» How to complete this task:
Please write out the complete listing that follows, exactly as it reads.

Data segment: Begin

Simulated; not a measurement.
{"formula": "ZrRh3", "space_group": "Pm-3m", "property": "relaxed structure and ground state", "method": {"name": "rVV10", "program": "VASP 6.6.1", "in_general": "The crystal is relaxed with density functional theory in VASP, a plane-wave PAW code, using rVV10, a nonlocal van der Waals functional, with spin. DFT starts from a learned potential's guess (PET-MAD or PET-OMat) where that lies near the starting structure, and from the starting structure too where the guess goes far. A few collinear magnetic orders are tried wherever a moment survives, and the relaxation keeps the starting symmetry unless such an order lowers it. All this is at 0 K, for perfectly ordered crystals, without zero-point energy, spin–orbit coupling or a Hubbard U. VASP gives the energies, forces and stresses, and our own optimiser moves the atoms and the cell, with the stress corrected for the finite cutoff."}, "structure": {"cell": {"a": 3.991}, "sites": [["Zr", "1a", 0, 0, 0], ["Rh", "3c", 0, 0.5, 0.5]], "relaxed_in": "rVV10", "starting_structure": "a measured one from the Crystallography Open Database", "before_relaxation": {"space_group": "Pm-3m", "cell": {"a": 3.92}, "sites": [["Zr", "1a", 0, 0, 0], ["Rh", "3c", 0, 0.5, 0.5]]}}, "values": {"volume_Å3_per_atom": 15.89, "density_g_per_cm3": 10.45, "formation_energy_eV_per_atom": -0.688, "band_gap_eV": 0.0, "magnetic_order": "none"}, "measured": ["Measured at an unlisted temperature: a = 3.920 Å (Institute of Physics Conference Series 37, 85, 1978; COD 1539035). The relaxed volume is 5.5% larger."], "notes_on_the_results": {"notes": ["Relaxed ZrRh₃: space group Pm-3m, 4 atoms in the primitive cell, 15.89 Å³ per atom, 10.45 g/cm³", "Neighbours: Zr has 12 Rh at 2.82 Å [cuboctahedron]. Rh has 4 Zr at 2.82 Å and 8 Rh at 2.82 Å [cuboctahedron]. The shortest Zr–Zr distance is 3.99 Å.", "Formation energy: −0.688 eV per atom, from hcp Zr (space group P6_3/mmc) and fcc Rh (space group Fm-3m).", "Magnetism: no moments. No lower state came from starting with parallel spins.", "Band gap (rVV10): none, so it is a metal. The density of states at the Fermi level, averaged over about 0.1 eV, is 0.91 per eV per atom."]}, "run_times": {"this_calculation": ["VASP, rVV10 single point, 3 runs (4 atoms, light settings): from 17 s (500 k-points) to 39 s (500 k-points, spin-polarised) on 16 vCPUs, summing to 75 s.", "The learned potential PET-OMat, finite-difference Hessian to precondition DFT's relaxation, 2 runs (4 atoms): 9 to 15 s each on 4 vCPUs (Intel Xeon).", "VASP, rVV10 relaxation, 2 runs (4 atoms, 3 steps): 62 s (500 k-points) and 97 s (13×13×13 k-mesh) on 16 vCPUs.", "VASP, rVV10 single point with band energies (4 atoms, 686 k-points, bands at 100 k-points): 53 s on 16 vCPUs (AMD EPYC).", "Together these used 78 vCPU-minutes."]}}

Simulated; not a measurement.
{"formula": "KNiIO6", "space_group": "P312", "property": "Bader charges", "method": {"name": "r²SCAN, with Bader's analysis of the density", "program": "our DFT code", "known_error": "In our tests on over 100 crystals, our DFT code's and VASP's mean charges of an element differed by 0.01 e in the median, and by about 0.3 e at most, in perchlorates, where our DFT code's match a calculation with all the electrons."}, "notes": ["A Bader charge is not an oxidation state: in a salt it's usually smaller, and in an alloy it also counts how the atoms share the space.", "Our own script averages the atoms' charges, and gives any maximum of the density on a bond between two like atoms of a non-metal or metalloid to those atoms.", "The values leave out spin–orbit coupling.", "The remaining notes are on the crystal's structure and ground state.", "The gap in r²SCAN is typically 20 to 30% too narrow, by our tests."], "values": {"mean_charges_e": {"K": 0.9, "Ni": 1.57, "I": 3.58, "O": -1.01}, "mean_basin_volumes_Å3": {"K": 20.5, "Ni": 6.7, "I": 8.7, "O": 14.7}}, "structure": {"cell": {"a": 4.954, "c": 6.076}, "sites": [["K", "1a", 0, 0, 0], ["Ni", "1d", "1/3", "2/3", 0.5], ["I", "1f", "2/3", "1/3", 0.5], ["O", "6l", 0.0028, 0.3769, 0.6733]], "relaxed_in": "r²SCAN", "starting_structure": "a calculated one from the Materials Project"}, "ground_state": {"method": "r²SCAN", "program": "our DFT code", "energy_above_hull_meV_per_atom": 0, "magnetic_order": "none"}, "notes_on_the_results": {"notes": ["The basins leave out 4% of the cell, where the density is under 0.001 electrons per bohr³."]}, "run_times": {"this_property": ["Our DFT code, r²SCAN single point with Bader charges (9 atoms, 294 k-points): 11 s on 4 vCPUs (AMD EPYC)."]}}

Data segment: End

» Solution to this task:
Simulated; not a measurement.
{"formula": "ZrRh3", "space_group": "Pm-3m", "property": "relaxed structure and ground state", "method": {"name": "rVV10", "program": "VASP 6.6.1", "in_general": "The crystal is relaxed with density functional theory in VASP, a plane-wave PAW code, using rVV10, a nonlocal van der Waals functional, with spin. DFT starts from a learned potential's guess (PET-MAD or PET-OMat) where that lies near the starting structure, and from the starting structure too where the guess goes far. A few collinear magnetic orders are tried wherever a moment survives, and the relaxation keeps the starting symmetry unless such an order lowers it. All this is at 0 K, for perfectly ordered crystals, without zero-point energy, spin–orbit coupling or a Hubbard U. VASP gives the energies, forces and stresses, and our own optimiser moves the atoms and the cell, with the stress corrected for the finite cutoff."}, "structure": {"cell": {"a": 3.991}, "sites": [["Zr", "1a", 0, 0, 0], ["Rh", "3c", 0, 0.5, 0.5]], "relaxed_in": "rVV10", "starting_structure": "a measured one from the Crystallography Open Database", "before_relaxation": {"space_group": "Pm-3m", "cell": {"a": 3.92}, "sites": [["Zr", "1a", 0, 0, 0], ["Rh", "3c", 0, 0.5, 0.5]]}}, "values": {"volume_Å3_per_atom": 15.89, "density_g_per_cm3": 10.45, "formation_energy_eV_per_atom": -0.688, "band_gap_eV": 0.0, "magnetic_order": "none"}, "measured": ["Measured at an unlisted temperature: a = 3.920 Å (Institute of Physics Conference Series 37, 85, 1978; COD 1539035). The relaxed volume is 5.5% larger."], "notes_on_the_results": {"notes": ["Relaxed ZrRh₃: space group Pm-3m, 4 atoms in the primitive cell, 15.89 Å³ per atom, 10.45 g/cm³", "Neighbours: Zr has 12 Rh at 2.82 Å [cuboctahedron]. Rh has 4 Zr at 2.82 Å and 8 Rh at 2.82 Å [cuboctahedron]. The shortest Zr–Zr distance is 3.99 Å.", "Formation energy: −0.688 eV per atom, from hcp Zr (space group P6_3/mmc) and fcc Rh (space group Fm-3m).", "Magnetism: no moments. No lower state came from starting with parallel spins.", "Band gap (rVV10): none, so it is a metal. The density of states at the Fermi level, averaged over about 0.1 eV, is 0.91 per eV per atom."]}, "run_times": {"this_calculation": ["VASP, rVV10 single point, 3 runs (4 atoms, light settings): from 17 s (500 k-points) to 39 s (500 k-points, spin-polarised) on 16 vCPUs, summing to 75 s.", "The learned potential PET-OMat, finite-difference Hessian to precondition DFT's relaxation, 2 runs (4 atoms): 9 to 15 s each on 4 vCPUs (Intel Xeon).", "VASP, rVV10 relaxation, 2 runs (4 atoms, 3 steps): 62 s (500 k-points) and 97 s (13×13×13 k-mesh) on 16 vCPUs.", "VASP, rVV10 single point with band energies (4 atoms, 686 k-points, bands at 100 k-points): 53 s on 16 vCPUs (AMD EPYC).", "Together these used 78 vCPU-minutes."]}}

Simulated; not a measurement.
{"formula": "KNiIO6", "space_group": "P312", "property": "Bader charges", "method": {"name": "r²SCAN, with Bader's analysis of the density", "program": "our DFT code", "known_error": "In our tests on over 100 crystals, our DFT code's and VASP's mean charges of an element differed by 0.01 e in the median, and by about 0.3 e at most, in perchlorates, where our DFT code's match a calculation with all the electrons."}, "notes": ["A Bader charge is not an oxidation state: in a salt it's usually smaller, and in an alloy it also counts how the atoms share the space.", "Our own script averages the atoms' charges, and gives any maximum of the density on a bond between two like atoms of a non-metal or metalloid to those atoms.", "The values leave out spin–orbit coupling.", "The remaining notes are on the crystal's structure and ground state.", "The gap in r²SCAN is typically 20 to 30% too narrow, by our tests."], "values": {"mean_charges_e": {"K": 0.9, "Ni": 1.57, "I": 3.58, "O": -1.01}, "mean_basin_volumes_Å3": {"K": 20.5, "Ni": 6.7, "I": 8.7, "O": 14.7}}, "structure": {"cell": {"a": 4.954, "c": 6.076}, "sites": [["K", "1a", 0, 0, 0], ["Ni", "1d", "1/3", "2/3", 0.5], ["I", "1f", "2/3", "1/3", 0.5], ["O", "6l", 0.0028, 0.3769, 0.6733]], "relaxed_in": "r²SCAN", "starting_structure": "a calculated one from the Materials Project"}, "ground_state": {"method": "r²SCAN", "program": "our DFT code", "energy_above_hull_meV_per_atom": 0, "magnetic_order": "none"}, "notes_on_the_results": {"notes": ["The basins leave out 4% of the cell, where the density is under 0.001 electrons per bohr³."]}, "run_times": {"this_property": ["Our DFT code, r²SCAN single point with Bader charges (9 atoms, 294 k-points): 11 s on 4 vCPUs (AMD EPYC)."]}}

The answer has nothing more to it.